BEGIN TEXT

Then, when they are called back to their haunted childhood home, they do so with strength and intelligence.
While at first Dani of “The Haunting of Bly Manor” seems to be a ditsy, unassuming new nanny, she proves to be smart, brave and more than capable.
Empathy
Aside from the sense of fear, Flanagan also deploys other complex feelings ensure an emotional roller coaster. He makes the scare tactics intricate, causing his characters to relate to these fears into their own lives.
An example of this is in “The Haunting of Bly Manor,” occurs when Dani, played by Victoria Pedretti, is haunted by a ghost that appears every time she looks in the mirror. The image fills her with fear, but also a sense of guilt and pain, as the figure is from a dark part of her past.
Another example can be found in “The Haunting of Hill House,” where Luke Crain, played by Oliver Jackson-Cohen, turns to drug abuse in an attempt ward off the ghosts that traumatized him in youth.
By relating the haunting to real-life issues, Flanagan forces the audience to empathize with these haunted, distraught characters. Their ghosts may be terrifying, but so are their personal lives.
Fear of the Unknown
Flanagan plays on the real-world fear of the unknown. Rather than focusing the majority of his scares on monsters or ghosts, he teeters over the line between what is real and what is in our heads. His scares make the characters and thus the viewers, question their reality — are they seeing ghosts, or hallucinations?
This is especially highlighted in “The Haunting of Hill House.” As adults, the Crain siblings struggle with different problems that were the result of living in the haunted house. But they’re not sure if they were from their own imaginations or the house itself and even as they unwind their traumatic pasts, they question each other’s experiences.

END TEXT

▸ **ACTIVITY**:
According to the text on Flanagan's haunted-house series, which actor plays Luke Crain in “The Haunting of Hill House”?

BEGIN ENTRIES SUPPLIED

Benchmark for tetradymite Bi2Te2S (R-3m)

Volume
- lab: 32.29 Å³/atom (diffraction)
- lab: 32.48 Å³/atom (diffraction)
- calculated, DFT (r2SCAN): 33.31 Å³/atom
- calculated, DFT-PBE: 34.23 Å³/atom

Band gap
- lab: 0.22 eV (polycrystal, from the Seebeck coefficient against temperature)
- calculated, hybrid DFT (HSE06): 1.00 eV
- calculated, DFT-PBE: 0.66 eV
- calculated, DFT (r2SCAN): 0.82 eV

Density
- lab: 7.5 g/cm³ (tetradymite, natural mineral)
- lab: 7.3 g/cm³ (tetradymite, natural mineral)
- lab: 7550 kg/m³, or 7.55 g/cm³ (tetradymite)
- lab: 7.237 g/cm³ (tetradymite, natural mineral)
- calculated, DFT-PBE: 6.84 g/cm³
- calculated, DFT (r2SCAN): 7.03 g/cm³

END ENTRIES SUPPLIED

▸ **OUTPUT OF THE EXERCISE**:
Oliver Jackson-Cohen